== WHAT IS BEING ASKED ==
Check each line of the listing below for the string "fold", and give only how many lines hold it.

== PROVIDED INFORMATION ==
※ ※ ※

DFT results

r2SCAN meta-GGA predicts that the 119Sn Mössbauer spectrum of monoclinic SnCu$_{2}$Ba$_{2}$ (C2/c) has a Sn Mössbauer isomer shift with respect to CaSnO$_{3}$ or SnO$_{2}$ of 1.84 mm/s, a Mössbauer quadrupole splitting of tin of -0.68 mm/s, a main component V$_{zz}$ of the EFG tensor at Sn of 8.03 ×10²¹ V/m² and a tin electric field gradient (EFG) asymmetry parameter of 0.31. r2SCAN meta-GGA gives the 119Sn Mössbauer spectrum of monoclinic SnLaF$_{7}$ (P2$_{1}$) a Sn Mössbauer isomer shift with respect to CaSnO$_{3}$ or SnO$_{2}$ of -0.37 mm/s, a Mössbauer quadrupole splitting of tin of 0.13 mm/s, a main component V$_{zz}$ of the EFG tensor at Sn of 1.35 ×10²¹ V/m² and a tin electric field gradient (EFG) asymmetry parameter of 0.97. r2SCAN meta-GGA gives the 119Sn Mössbauer spectrum of In2Ga3Sn2 (P-1) a Sn Mössbauer isomer shift with respect to CaSnO$_{3}$ or SnO$_{2}$ of 2.53 mm/s, a Mössbauer quadrupole splitting of tin of 0.37 mm/s, a main component V$_{zz}$ of the EFG tensor at Sn of -4.46 ×10²¹ V/m² and a tin electric field gradient (EFG) asymmetry parameter of 0.17. r2SCAN meta-GGA predicts that the 119Sn Mössbauer spectrum of hexagonal SnIrY (P-62m) has a Sn Mössbauer isomer shift with respect to CaSnO$_{3}$ or SnO$_{2}$ of 1.62 mm/s, a Mössbauer quadrupole splitting of tin of 0.30 mm/s, a main component V$_{zz}$ of the EFG tensor at Sn of -3.40 ×10²¹ V/m² and a tin electric field gradient (EFG) asymmetry parameter of 0.70. r2SCAN meta-GGA predicts that the 119Sn Mössbauer spectrum of tetragonal IrSnCrO$_{6}$ (P4$_{2}$nm) has a Sn Mössbauer isomer shift with respect to CaSnO$_{3}$ or SnO$_{2}$ of 0.24 mm/s, a Mössbauer quadrupole splitting of tin of -0.63 mm/s, a main component V$_{zz}$ of the EFG tensor at Sn of 7.52 ×10²¹ V/m² and a tin electric field gradient (EFG) asymmetry parameter of 0.27. r²SCAN+rVV10 gives the 119Sn Mössbauer spectrum of Pb2MgSnCl8 (P2/m) a Sn Mössbauer isomer shift with respect to CaSnO$_{3}$ or SnO$_{2}$ of 4.37 mm/s, a Mössbauer quadrupole splitting of tin of -0.37 mm/s, a main component V$_{zz}$ of the EFG tensor at Sn of 4.36 ×10²¹ V/m² and a tin electric field gradient (EFG) asymmetry parameter of 0.29. r2SCAN meta-GGA gives the 119Sn Mössbauer spectrum of orthorhombic SnMgLa (Pnma) a Sn Mössbauer isomer shift with respect to CaSnO$_{3}$ or SnO$_{2}$ of 1.81 mm/s, a Mössbauer quadrupole splitting of tin of -0.97 mm/s, a main component V$_{zz}$ of the EFG tensor at Sn of 11.7 ×10²¹ V/m² and a tin electric field gradient (EFG) asymmetry parameter of 0.13. r2SCAN meta-GGA gives the 119Sn Mössbauer spectrum of Mg3Rh2IrSn3 (P-62m) a Sn Mössbauer isomer shift with respect to CaSnO$_{3}$ or SnO$_{2}$ of 1.69 mm/s, a Mössbauer quadrupole splitting of tin of -1.01 mm/s, a main component V$_{zz}$ of the EFG tensor at Sn of 11.5 ×10²¹ V/m² and a tin electric field gradient (EFG) asymmetry parameter of 0.58.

r2SCAN+U predicts that NiPtTeO6 in P42nm has a n(Te 5p) per atom summed over filled states of 1.3, a band center ε_5p − E_VBM of occupied Te states of -6.60 eV, a n(O 2p) per atom summed over filled states of 5.0 and a band center ε_2p − E_VBM of occupied O states of -3.89 eV.
r2SCAN+rVV10 shifted to the HSE06 gap gives barium tetrachloroaluminate in P2/c, no. 13 a static refractive index n(0) of 1.64, an ε∞ of 2.69, an index of refraction at 589 nm of 1.66, a birefringence in the long-wavelength limit of 0.004, a refractive-index anisotropy at 589 nm of 0.005 and an Abbe coefficient of 50.
r2SCAN predicts that Y2Zn3Ga5 in Ibam, no. 72 has a λ_dip (reflectance) of 420 nm and a reflectance at the dip minimum of 58 %.
r2SCAN predicts that dizirconium carbide in R-3m, no. 166 has a formation energy of -0.7 eV per atom.
r2SCAN predicts that Mg8IrAg2 in C2/m, no. 12 has an interband contribution to ε2 at 0.5 eV of 98, an interband contribution to ε2 at 0.75 eV of 65, an interband contribution to ε2 at 1 eV of 40, an interband contribution to ε2 at 1.25 eV of 26, an interband contribution to ε2 at 1.5 eV of 18 and an interband contribution to ε2 at 2 eV of 16.
r2SCAN predicts that SrPdPt3B in P6/mmm, no. 191 has a mean ε2 over 800–2500 nm (interband only, no Drude term) of 41.
r2SCAN gives Mg2Pd3Ga in P-3m1, no. 164 a volume of 15 Å^3/atom.
r2SCAN gives elemental boron in P42/nnm, no. 134 a calculated density of 2.33 g/cc. As measured, it has a density of 2.31 g/cm³ (tetragonal (50 atoms per cell)).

W3MoS6Se2 [P3m1, #156] by PBE+D3(BJ) => lattice parameter a 3.183 Å, lattice parameter c 24.55 Å
LaYO3 [P-3m1], Sc substituting for La, 1 in 6 by PBE => lattice parameter a 3.776 Å, lattice parameter c 12.12 Å, mean distance between the dopant and its 7 nearest neighbours 2.517 Å, volumetric strain based on volume per atom -1.300 %
NaLiNb2Br12 [Pc, #7], Te-on-Br substitution (site 4 of 12), 1 in 24 by PBE+D3(BJ) => lattice parameter a 6.456 Å, b-axis lattice constant 7.160 Å, lattice parameter c 20.14 Å, mean nearest-neighbor distance dNN of the dopant site 2.668 Å, volumetric strain based on volume per atom 1.294 %
Ru15Au [Fmm2, #42] by PBEsol => lattice parameter a 8.556 Å, b-axis lattice constant 10.81 Å, lattice parameter c 9.361 Å
InGaSeTe [Cm, #8] by PBE+D3(BJ) => lattice parameter a 17.35 Å, b-axis lattice constant 4.039 Å, lattice parameter c 7.050 Å, D_calc 5.346 g/cm^3, average nearest-neighbor distance 2.596 Å, β angle of the conventional unit cell 100.3 °
ordered ZrS1.5Se0.5 [P3m1, #156], As-on-S substitution (site 2 of 3), 1 in 12 by PBE+D3(BJ) => lattice parameter a 3.627 Å, lattice parameter c 11.85 Å, mean distance between the dopant and its 3 nearest neighbours 2.634 Å, volumetric strain based on volume per atom 1.077 %
yttrium nickel borocarbide (YNi2B2C) [I4/mmm, #139], Mn-on-Ni substitution, 10% Mn by PBE => lattice parameter a 3.535 Å, lattice parameter c 10.48 Å, mean distance between the dopant and its 4 nearest neighbours 2.038 Å, volumetric strain based on volume per atom 0.187 %
ordered WS1.75Se0.25 [Pm, #6] by PBE+D3(BJ) => lattice parameter a 5.487 Å, b-axis lattice constant 3.169 Å, lattice parameter c 12.24 Å
CoNiAl2 [P4/mmm, #123] by PBEsol => lattice parameter a 2.828 Å, lattice parameter c 5.752 Å, D_calc 6.195 g/cm^3, average nearest-neighbor distance 2.457 Å, closest atom–atom distance 2.451 Å
WReS3Se [P3m1, #156] by PBE+D3(BJ) => lattice parameter a 3.137 Å, lattice parameter c 12.44 Å
zinc-blende BeSe [F-43m], Cl substituting for Se, 1 in 27 by PBEsol => lattice parameter a 5.137 Å, mean distance between the dopant and its 4 nearest neighbours 2.338 Å, volumetric strain based on volume per atom -0.285 %
ordered Ga0.75Al0.25N [P-43m, #215], Sn-on-Ga substitution, 8.33% Sn by PBEsol => lattice parameter a 4.509 Å, mean distance between the dopant and its 4 nearest neighbours 2.093 Å, volumetric strain based on volume per atom 2.891 %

{"compound": "orthorhombic CuBiBaTe2Se", "space_group": "Cmc21", "method": "PBEsol", "mean atomic volume [Å³ per atom]": 29.5}
{"compound": "rhombohedral MnLa2CaO6", "space_group": "R-3", "method": "AM05", "mean atomic volume [Å³ per atom]": 12.9}
{"compound": "orthorhombic Ru2CoY2", "space_group": "Immm", "method": "PBEsol", "mean atomic volume [Å³ per atom]": 18.7}
{"compound": "tetragonal digallium pentatelluride (Ga2Te5)", "space_group": "I4/m", "method": "PBEsol", "mean atomic volume [Å³ per atom]": 29.9}
{"compound": "orthorhombic Ag2CuAu9", "space_group": "Cmmm", "system": "pressure: 4 GPa", "method": "PBEsol", "mean atomic volume [Å³ per atom]": 16.1}
{"compound": "zircon-type hafnium silicate", "system": "+0.5% isotropic strain within the (001) plane", "experiment": "unstrained HfSiO4 (I41/amd): volume = 10.73 Å³/atom (diffraction)", "method": "PBEsol", "mean atomic volume [Å³ per atom]": 10.8}
{"compound": "tetragonal Al2GeSe", "space_group": "I-42d", "system": "-1.6% isotropic strain within the (001) plane", "method": "PBEsol", "mean atomic volume [Å³ per atom]": 23.4}
{"compound": "ZnPtSn", "space_group": "F-43m", "method": "HSE06", "mean atomic volume [Å³ per atom]": 19.6}
{"compound": "trigonal Zr2Sn3SSe9", "space_group": "P3m1", "method": "rev-vdW-DF2", "mean atomic volume [Å³ per atom]": 25.5}
{"compound": "tetragonal SnFeRuZr", "space_group": "P42/mmc", "method": "SevenNet-l3i5 (machine-learned potential)", "mean atomic volume [Å³ per atom]": 16.4}
{"compound": "trigonal Cu2CaSrAs2", "space_group": "P-3m1", "method": "PBEsol", "mean atomic volume [Å³ per atom]": 20.4}
{"compound": "rhombohedral TiTa4C5", "space_group": "R-3m", "method": "HSE06", "mean atomic volume [Å³ per atom]": 10.8}
{"compound": "tetragonal LaBaSe2F", "space_group": "P4/nmm", "method": "r2SCAN", "mean atomic volume [Å³ per atom]": 28.5}
{"compound": "rhombohedral Zr3HfY4O14", "space_group": "R-3m", "method": "PBEsol", "mean atomic volume [Å³ per atom]": 12.9}
{"compound": "NbNi", "space_group": "Pmma", "system": "-1.2% uniaxial strain along [001]", "method": "PET-OMat-S (machine-learned potential)", "mean atomic volume [Å³ per atom]": 14.3}
{"compound": "monoclinic Au2AgCsSe2", "space_group": "C2/m", "system": "C2/m-ordered, unlike-pair fraction 67%", "method": "PBEsol", "mean atomic volume [Å³ per atom]": 30.6}
{"compound": "Ba2Pt3CuSn4", "space_group": "P-4m2", "method": "HSEsol+SOC", "mean atomic volume [Å³ per atom]": 23.2}
{"compound": "orthorhombic Hg3ZnSTe3", "space_group": "Pmm2", "method": "PBEsol", "mean atomic volume [Å³ per atom]": 30.2}
{"compound": "trigonal TaHf5GeC3", "space_group": "P3m1", "method": "PBEsol", "mean atomic volume [Å³ per atom]": 15.8}
{"compound": "tetragonal iodine (I)", "space_group": "I4/mmm", "system": "pressure: 6 GPa", "experiment": "I (Cmce) at ambient pressure: volume = 41.15 Å³/atom (100 K, diffraction)", "method": "HSE06+D3(BJ)", "mean atomic volume [Å³ per atom]": 29.2}
{"compound": "Ti2PSb", "space_group": "P63/mmc", "system": "+2% uniaxial strain along [11-20]", "method": "HSE06", "mean atomic volume [Å³ per atom]": 17.8}
{"compound": "ZnCu2In2S5", "space_group": "P1", "method": "r2SCAN", "mean atomic volume [Å³ per atom]": 20.9}
{"compound": "cubic CaSiSe3", "space_group": "Pm-3m", "method": "WC", "mean atomic volume [Å³ per atom]": 23.0}
{"compound": "Hf2Sn3S6Se4", "space_group": "P3m1", "system": "at 1 GPa", "method": "PET-MAD-S 1.6+D3(BJ) (machine-learned potential)", "mean atomic volume [Å³ per atom]": 23.2}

First-principles data

When Nb3WO8 (Cmmm, No. 65) (biaxial ε∥ = +2%, (010) plane) is calculated with LDA, the density of states N(E) averaged over approximately EF ± 0.4 eV is 0.501 states/eV per atom.
We ran r²SCAN+rVV10 on Ti2WMoTe8 (P-6m2) and found that its density of states N(E) averaged over approximately EF ± 0.4 eV is 0.329 states/eV per atom.
When TiNbCo4 (R-3m, No. 166) is calculated with LDA, the density of states N(E) averaged over approximately EF ± 0.4 eV is 1.438 states/eV per atom.
When LuCo4B (P6/mmm, No. 191) (moments aligned ferromagnetically) is calculated with PBEsol, the density of states N(E) averaged over approximately EF ± 0.4 eV is 1.141 states/eV per atom, the spin polarization around the Fermi energy is -51.42 % and the maximum spin magnetic moment on a single atom is 1.545 μB.
When Zr5Sn3 (P63/mcm) is calculated with PBEsol, the density of states N(E) averaged over approximately EF ± 0.4 eV is 0.628 states/eV per atom.
We ran r2SCAN on Pd3Ni4Ge4Si (I4mm, No. 107) (+2% equibiaxial strain in (001), other strain components zero) and found that its density of states N(E) averaged over approximately EF ± 0.4 eV is 0.412 states/eV per atom, its ΔE vs. the undeformed cell is 10.09 meV per atom and its average in-plane stress (tensile positive) is 5.799 GPa.
When Fe6PtNi5 (P4/mmm) (+1.6% uniaxial strain along [110]) is calculated with PBE, the density of states N(E) averaged over approximately EF ± 0.4 eV is 0.802 states/eV per atom, the spin polarization around the Fermi energy is -52.51 %, the maximum spin magnetic moment on a single atom is 2.722 μB, the ΔE vs. the undeformed cell is 1.288 meV per atom and the uniaxial stress (+ tensile, − compressive) is 2.197 GPa.
We ran r2SCAN on WB4 (tungsten tetraboride) (Immm, No. 71) and found that its density of states N(E) averaged over approximately EF ± 0.4 eV is 0.088 states/eV per atom.
We ran PW91 on Ni5AuZn6 (Pmmm) (+0.5% uniaxial strain along [100]) and found that its density of states N(E) averaged over approximately EF ± 0.4 eV is 0.343 states/eV per atom.
We ran PBE on HfTi2W3N6 (P3m1) (+1% biaxial strain in the (0001) plane) and found that its density of states N(E) averaged over approximately EF ± 0.4 eV is 0.391 states/eV per atom.
When MnFe2Ni9 (P-3m1, No. 164) is calculated with PBE, the density of states N(E) averaged over approximately EF ± 0.4 eV is 0.835 states/eV per atom, the spin polarization around the Fermi energy is -40.95 % and the maximum spin magnetic moment on a single atom is 3.313 μB.
We ran PBE on ZrCo6Ge6 (P6/mmm) (+2.25% shear strain between [0001] and [1-100]) and found that its density of states N(E) averaged over approximately EF ± 0.4 eV is 0.770 states/eV per atom, its ΔE vs. the undeformed cell is 1.837 meV per atom and its shear stress component is 1.957 GPa.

Crystal, Functional, Remark, Result
film of BaTe3(001) on Cu3NbS4(100), r2SCAN+rVV10 with HSE06 band edges, -, band offset VBM(BaTe3) − VBM(Cu3NbS4) -0.557 eV; band offset CBM(BaTe3) − CBM(Cu3NbS4) -1.75 eV
film of GeSb2Te4(0001) on Cu2CdSnTe4(101), r2SCAN+rVV10 with HSE06 band edges, -, band offset VBM(GeSb2Te4) − VBM(Cu2CdSnTe4) 0.233 eV; band offset CBM(GeSb2Te4) − CBM(Cu2CdSnTe4) -0.0518 eV
R-3c NaNO3(0001) on P63/mmc WSe2(0001), r2SCAN+rVV10 with HSE06 band edges, -, band offset VBM(NaNO3) − VBM(WSe2) -2.45 eV; band offset CBM(NaNO3) − CBM(WSe2) 1.26 eV
film of GaP(110) on GdTaO4(001), r2SCAN+rVV10 with HSE06 band edges, 4f levels left out, band offset VBM(GaP) − VBM(GdTaO4) 3.46 eV; band offset CBM(GaP) − CBM(GdTaO4) 0.0723 eV
film of Pd3P2S8(0001) on Sr4As2O(001), r2SCAN+rVV10 with HSE06 band edges, -, band offset VBM(Pd3P2S8) − VBM(Sr4As2O) -1.74 eV; band offset CBM(Pd3P2S8) − CBM(Sr4As2O) -0.963 eV
"F-43m BAs(110) on Fd-3m Ge(110), fit 2", r2SCAN+rVV10 with HSE06 band edges, -, band offset VBM(BAs) − VBM(Ge) -0.0618 eV; band offset CBM(BAs) − CBM(Ge) 1.02 eV
film of Ca2Ta2O7(110) on CuGaS2(110), r2SCAN+rVV10 with HSE06 band edges, -, band offset VBM(Ca2Ta2O7) − VBM(CuGaS2) -1.16 eV; band offset CBM(Ca2Ta2O7) − CBM(CuGaS2) 0.366 eV
"P4mm BaTiO3(110) on P42/mnm MnF2(110), fit 2", r2SCAN+rVV10 with HSE06 band edges, -, band offset VBM(BaTiO3) − VBM(MnF2) -0.0838 eV; band offset CBM(BaTiO3) − CBM(MnF2) -1.62 eV
film of SnSe(010) [Cmcm] on InGaO3(11-20), r2SCAN+rVV10 with HSE06 band edges, -, band offset VBM(SnSe) − VBM(InGaO3) 2.96 eV; band offset CBM(SnSe) − CBM(InGaO3) 0.157 eV
film of SiO2(100) [I-42d] on cubic CsPbBr3(110), r2SCAN+rVV10 with HSE06 band edges, -, band offset VBM(SiO2) − VBM(CsPbBr3) -4.28 eV; band offset CBM(SiO2) − CBM(CsPbBr3) 2.53 eV
film of Ag2SiO3(001) on BeO(11-20), r2SCAN+rVV10 with HSE06 band edges, -, band offset VBM(Ag2SiO3) − VBM(BeO) 1.47 eV; band offset CBM(Ag2SiO3) − CBM(BeO) -6.11 eV
film of SrMg2Sb2(0001) on trigonal La2O3(0001), r2SCAN+rVV10 with HSE06 band edges, -, band offset VBM(SrMg2Sb2) − VBM(La2O3) 3.40 eV; band offset CBM(SrMg2Sb2) − CBM(La2O3) -0.584 eV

Computed values

NbTi2C3 (space group No. 164), neutral V_C defect (next to 3 Nb and 3 Ti), 24-atom cell, μ_i = μ_i(pure element); HSE06 hybrid DFT (remark: doubtful: it includes the strain energy of another functional's geometry); E_form 0.81 eV
MnAl2 (space group No. 70), neutral V_Mn defect, supercell of 24 atoms, under aluminum-rich conditions; r2SCAN meta-GGA; E_form 1.02 eV
La2Pd4AuAl3 (space group No. 115), neutral Au_Al defect (5-fold site), 40-atom cell, μ_i = μ_i(pure element); MACE-MPA-0 (machine-learned potential); E_form 0.43 eV
Al2AsSb (space group No. 156), neutral V_As defect (site 1 of 2), 32-atom cell, μ_i = μ_i(pure element); r2SCAN+D3(BJ)-ATM; E_form 4.22 eV
IrPt2CuAl8 (space group No. 21), neutral V_Pt defect (next to 8 Al and 2 Ir), 36-atom cell, μ_i = μ_i(pure element); r2SCAN-L (remark: doubtful: it includes the strain energy of another functional's geometry); E_form 1.73 eV
B6P2AsSb3 (space group No. 156), neutral V_Sb defect (site 2 of 3), 48-atom cell, μ_i = μ_i(pure element); r2SCAN meta-GGA; E_form 4.35 eV
LaRhPdSi2 (space group No. 119), neutral Si_i defect, 25-atom cell, μ_i = μ_i(pure element); PET-MAD-S 1.6 (machine-learned potential); E_form 2.46 eV
Zn2SnSe4 (space group No. 111), neutral V_Zn defect, 28-atom cell, μ_i = μ_i(pure element); DFT (PBEsol); E_form 2.88 eV
Ti3WGeSi7 (space group P2), neutral Si vacancy (site 5 of 7), 36-atom cell, from the pure elements; r2SCAN+SOC (remark: doubtful: it includes the strain energy of another functional's geometry); E_form 2.10 eV
YGaAl2N4 (space group No. 6), neutral V_N defect (next to 1 Al, 2 Ga and 1 Y), 32-atom cell, μ_i = μ_i(pure element); r2SCAN meta-GGA; E_form 3.18 eV
Mo2Ru2CN (space group No. 6), neutral V_Mo defect (next to 2 C and 1 N), 36-atom cell, μ_i = μ_i(pure element); MACE-MPA-0 (machine-learned potential); E_form 1.63 eV
HfSeH2 (space group No. 166), neutral Li_i defect, 32-atom cell, μ_i = μ_i(pure element); MACE-MPA-0+D3(BJ) (machine-learned potential); E_form -1.93 eV
MoSn5 (space group No. 140), neutral V_Mo defect, supercell of 24 atoms, under molybdenum-rich conditions; DFT (PBEsol) (remark: doubtful); E_form 1.21 eV
Y2TeSe (space group No. 160), neutral Te_Se defect, 28-atom cell, μ_i = μ_i(pure element); HSE06 hybrid DFT (remark: doubtful: it includes the strain energy of another functional's geometry); E_form 1.15 eV
Ta4V3 (space group P6/mmm), neutral V-on-Ta antisite (14-fold site), 28-atom cell, V-rich; DFT (PBEsol); E_form 0.10 eV
HfPd2Ag (space group P4/mmm), neutral H interstitial, 32-atom cell, from the pure elements; r2SCAN meta-GGA (remark: doubtful); E_form 0.33 eV
Ag3Bi3ZrS8 (space group R-3m), neutral Ag-on-Bi antisite, 30-atom cell, from the pure elements; DFT-LDA (remark: doubtful: it includes the strain energy of another functional's geometry); E_form 1.59 eV
V2WFe (space group No. 225), neutral Va_W defect, 32-atom cell, μ_i = μ_i(pure element); BEEF-vdW; E_form 1.68 eV
ScCu2Si2 (space group I4/mmm), neutral Sc vacancy, 25-atom cell, from the pure elements; PET-OMat-S (machine-learned potential); E_form 3.50 eV
Hf3TiN2 (space group No. 38), neutral V_N defect (next to 4 Hf and 2 Ti), 24-atom cell, μ_i = μ_i(pure element); DFT-LDA (remark: doubtful: it includes the strain energy of another functional's geometry); E_form 5.36 eV
Pb4S3Te (space group No. 38), neutral V_Pb defect (site 1 of 3), 32-atom cell, μ_i = μ_i(pure element); MS2 (remark: doubtful: it includes the strain energy of another functional's geometry); E_form 2.27 eV
SrZnSi (space group P63/mmc), neutral Sr vacancy, 24-atom cell, from the pure elements; r2SCAN meta-GGA; E_form 3.66 eV
Ti12AgIn3 (space group No. 123), neutral Ag_In defect (site 2 of 2), 32-atom cell, μ_i = μ_i(pure element); r2SCAN meta-GGA; E_form 1.10 eV
Pd12In3Sb (space group No. 123), neutral V_In defect (site 2 of 2), 32-atom cell, μ_i = μ_i(pure element); r2SCAN meta-GGA; E_form 3.48 eV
First-principles data

## amorphous Al2O3 bearing 7.2 OH groups per square nanometer, surface Al atom (bonded to 5 O; 3.2 Å below the surface's top heavy atom; one of 3 alike)
HSE06 ΔSCF on r2SCAN+rVV10 geometries results
remark: one small patch, and a learned potential made the glass; the surface is metastable, as it has a lower form
Al 2p3/2 BE shift from the substrate signal: 0.65 eV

DFT results

Within r2SCAN+rVV10 with HSE06 band edges, P-3m1 Nd2O2Se(01-11) on Pmc21 AlInN2(100) [wurtzite (11-20)] (remark: 4f levels left out) is found to have a VBM of the film relative to the substrate of 0.43 eV and a CBM of the film relative to the substrate of 0.90 eV.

When TiGa2AlP4 (space group Pm) is calculated with PET-OMat-S (machine-learned potential), the formation energy from the elements is -0.4 eV per atom.

We ran GGA-PBEsol on a nanosheet of Ga4SeS3 (uniaxially strained in-plane by -0.8%, normal to a shortest lattice vector) (remark: doubtful) and found that its ionization potential (IP) is 6.2 eV.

{"compound": "KLuO2", "space_group": "P63/mmc", "method": "PBE0", "remark": "without LO-TO splitting", "top optical phonon [cm-1]": 509}
{"compound": "rhombohedral MgGeN2", "space_group": "R-3m", "system": "under biaxial strain of +3% in the (10-10) plane", "method": "PBEsol", "remark": "without LO-TO splitting", "top optical phonon [cm-1]": 636}
{"compound": "orthorhombic MnIr2", "space_group": "Cmmm", "method": "PBEsol", "remark": "without LO-TO splitting", "top optical phonon [cm-1]": 227}
{"compound": "trigonal Mg3Zn3S2Te4", "space_group": "P3m1", "method": "PBEsol", "remark": "without LO-TO splitting", "top optical phonon [cm-1]": 373}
Simulation summary

## Ni$_{2}$CuI$_{6}$ in C2/m, no. 12, free-standing 2D crystal, 2L
PBE+D3(BJ) results
remark: not the ground state
energy of cleavage: 0.3 J/m^2

## 3R-MoS$_{2}$, free-standing 2D crystal, layer count 1
PET-OMat-S+D3(BJ) (machine-learned potential) results
energy of cleavage: 0.5 J/m^2

## alpha-SnSe in Pnma, sheet, 2 layers
rev-vdW-DF2 results
energy of cleavage: 0.5 J/m^2

## SnPbI$_{4}$ in P2/m, no. 10, free-standing 2D crystal, layer count 1
PET-OMat-S+D3(BJ) (machine-learned potential) results
energy of cleavage: 0.2 J/m^2

## GaS in R3m, no. 160, free-standing 2D crystal, layer count 1
PBE+D3(BJ) results
energy of cleavage: 0.3 J/m^2

## Mo$_{2}$WS$_{6}$ in Cm, no. 8, free-standing 2D crystal, 2L
PBE+D3(BJ) results
energy of cleavage: 0.6 J/m^2

## ZrSSe in P3m1, no. 156, free-standing 2D crystal, 3L
PBE+D3(BJ) results
energy of cleavage: 0.5 J/m^2

## BiSbSe$_{2}$Te in R3m, no. 160, free-standing 2D crystal, layer count 1
PET-OMat-S+D3(BJ) (machine-learned potential) results
energy of cleavage: 0.4 J/m^2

※ ※ ※

== OUTPUT FOR THIS TASK ==
2